Increase the `parallel` flag of e2e presubmit jobs
Increase the parallel flag from 18 to 24 to reduce the excution time of the kpt-config-sync-presubmit-e2e-multi-repo job, which runs in the large-job-pool and each node in the pool has 30 vCPUs.
Each vCPU corresponds to a hardware thread rather than a core, this PR is to figure out whether setting the parallel flag to 24 could reduce the execution time.
[APPROVALNOTIFIER] This PR is APPROVED
This pull-request has been approved by: haiyanmeng
The full list of commands accepted by this bot can be found here.

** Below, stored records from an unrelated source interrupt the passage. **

Ba4ZnO in Cmcm by DFT (r2SCAN) -> density 3.89 g/cm3, energy relative to competing phases 53 meV/atom, cohesive energy E$_c$ 3.03 eV per atom, electronic DOS g(E$_F$) 0.57 per eV per atom
rhombohedral La$_2$Al$_2$Ge$_3$ in R$\bar{3}$m, #166 by DFT (r2SCAN) -> density 5.26 g/cm3, energy relative to competing phases 41 meV/atom, cohesive energy E$_c$ 4.48 eV per atom, electronic DOS g(E$_F$) 0.25 per eV per atom
orthorhombic CuPS in Pnma, #62 by rev-vdW-DF2 -> density 4.00 g/cm3, energy relative to competing phases -3 meV/atom
triclinic Dy$_{12}$Ge$_5$S$_{28}$ in P1, #1 by r2SCANh -> density 5.56 g/cm3, energy relative to competing phases 12 meV/atom [experimental value: Dy6Ge2.5S14 (alloy, hexagonal, P63): density 5.59 g/cm³ (calculated from X-ray cell)]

{"compound": "KH4C2PO6", "space_group": "P21", "method": "r2SCAN meta-GGA", "principal EFG component Vzz at the K site [×10²¹ V/m²]": -0.93, "ηQ(K)": 0.63, "magnitude of e²qQ/h at the K site [MHz]": 1.36, "position of the highest-frequency peak in the potassium NQR spectrum [MHz]": 0.724, "principal EFG component Vzz at the P site [×10²¹ V/m²]": -4.47, "ηQ(P)": 0.89}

DFT results

- KNaCdS2 (I-4m2): HSE06 (remark: doubtful: it includes the strain energy of another functional's geometry) formation energy -1.00 eV atom⁻¹
- tetragonal ZnCs2Cl5 (#123): MS-B86bl formation energy -1.27 eV atom⁻¹
- Mg3Hg2SSe4 (R3m): r2SCAN+SOC formation energy -1.01 eV atom⁻¹
- orthorhombic ordered Sb0.5As1.5Ga0.5Al0.5 (#20): PBEsol formation energy -0.04 eV atom⁻¹
- trigonal Al4YZn (#164): PET-OMat-S (machine-learned potential) formation energy -0.19 eV atom⁻¹
- orthorhombic LiSi2P3 (#44): r2SCAN formation energy -0.37 eV atom⁻¹
- trigonal ordered ZrPtSe3.5Te0.5 (#156): HSE06+D3(BJ) formation energy -0.99 eV atom⁻¹
- CuAl2 (Cmmm): HSE06 formation energy -0.05 eV atom⁻¹; vs measured: CuAl2 (I4/mcm): formation enthalpy -9.75 kcal/mol, or -0.141 eV/atom (298 K)
- ZrTiW2Si2 (P4mm): r2SCAN formation energy -0.49 eV atom⁻¹
- CaMg3C6 (Pm): r2SCAN formation energy -0.06 eV atom⁻¹
- Ba4SeTe3 (Cmmm): PET-MAD-S 1.6 (machine-learned potential) formation energy -2.22 eV atom⁻¹
- rhombohedral IrCsS2 (#160): r2SCAN formation energy -0.81 eV atom⁻¹
- monoclinic TlNa2KBr2Cl2 (#10): HSE06 formation energy -1.65 eV atom⁻¹
- trigonal PbSi4C4Sn (#156): PET-OMat-S (machine-learned potential) formation energy 0.21 eV atom⁻¹
- WNi4Al3 (I4/mmm): WC (remark: doubtful: it includes the strain energy of another functional's geometry) formation energy -0.42 eV atom⁻¹
- orthorhombic In4NAs3 (#25): rMS-RPBEl formation energy -0.01 eV atom⁻¹
- BaCuAl6 (P4/mmm): rSCAN formation energy -0.24 eV atom⁻¹
- tetragonal V2LaSi2C (#123): PBEsol formation energy -0.67 eV atom⁻¹
- rhombohedral CsIF6 (#148): PET-MAD-S 1.6 (machine-learned potential) formation energy -2.08 eV atom⁻¹
- orthorhombic Ta2AlScO8 (#44): PBEsol formation energy -3.08 eV atom⁻¹
- monoclinic KSbTe2 (#15): PBEsol formation energy -0.46 eV atom⁻¹
- KAgTe (P-6m2): HSE06 formation energy -0.76 eV atom⁻¹
- MgZrIrGa (F-43m): LDA formation energy -0.60 eV atom⁻¹
- tetragonal AlGaZnS4 (#82): PBEsol formation energy -0.89 eV atom⁻¹
- tetragonal MgSrAsBr (#129): PBEsol formation energy -1.30 eV atom⁻¹
- orthorhombic Al3P2As (#44): rVV10 (remark: doubtful: it includes the strain energy of another functional's geometry) formation energy -0.61 eV atom⁻¹
- tetragonal Cd5OTe4 (#119): r2SCAN+D3(BJ) formation energy -0.57 eV atom⁻¹
- tetragonal TiCdLi2O4 (#82): r2SCAN formation energy -2.39 eV atom⁻¹
- triclinic RuCa4N4 (#2): PET-OMat-S (machine-learned potential) formation energy -0.67 eV atom⁻¹
- orthorhombic HgCd2SeTe2 (#44): r2SCAN formation energy -0.47 eV atom⁻¹
- orthorhombic ordered Ba0.5Sr0.5CaSn (#31): HSE06 formation energy -0.75 eV atom⁻¹
- monoclinic ordered KYSe1.5S0.5 (#8): PBEsol (remark: doubtful: it relaxed to a cell whose proportions differ from the given one's by over 8%) formation energy -1.78 eV atom⁻¹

The pull request process is described here
- ~~OWNERS~~ [haiyanmeng]
Approvers can indicate their approval by writing /approve in a comment
Approvers can cancel approval by writing /approve cancel in a comment
/cc @sdowell
SGTM, let's profile test runs on this PR. Perhaps we can create another PR with no changes as a baseline comparison?
/hold
/retest
Perhaps we can create another PR with no changes as a baseline comparison?
We can compare the performance based on the presubmit job history: https://oss.gprow.dev/job-history/gs/oss-prow-build-kpt-config-sync/pr-logs/directory/kpt-config-sync-presubmit-e2e-multi-repo
/retest
Setting the parallel flag to 21 causes lots of tests to fail. Here are the errors:
new.go:416: ERROR: waiting for ConfigSync Deployments to become available: 2 error(s)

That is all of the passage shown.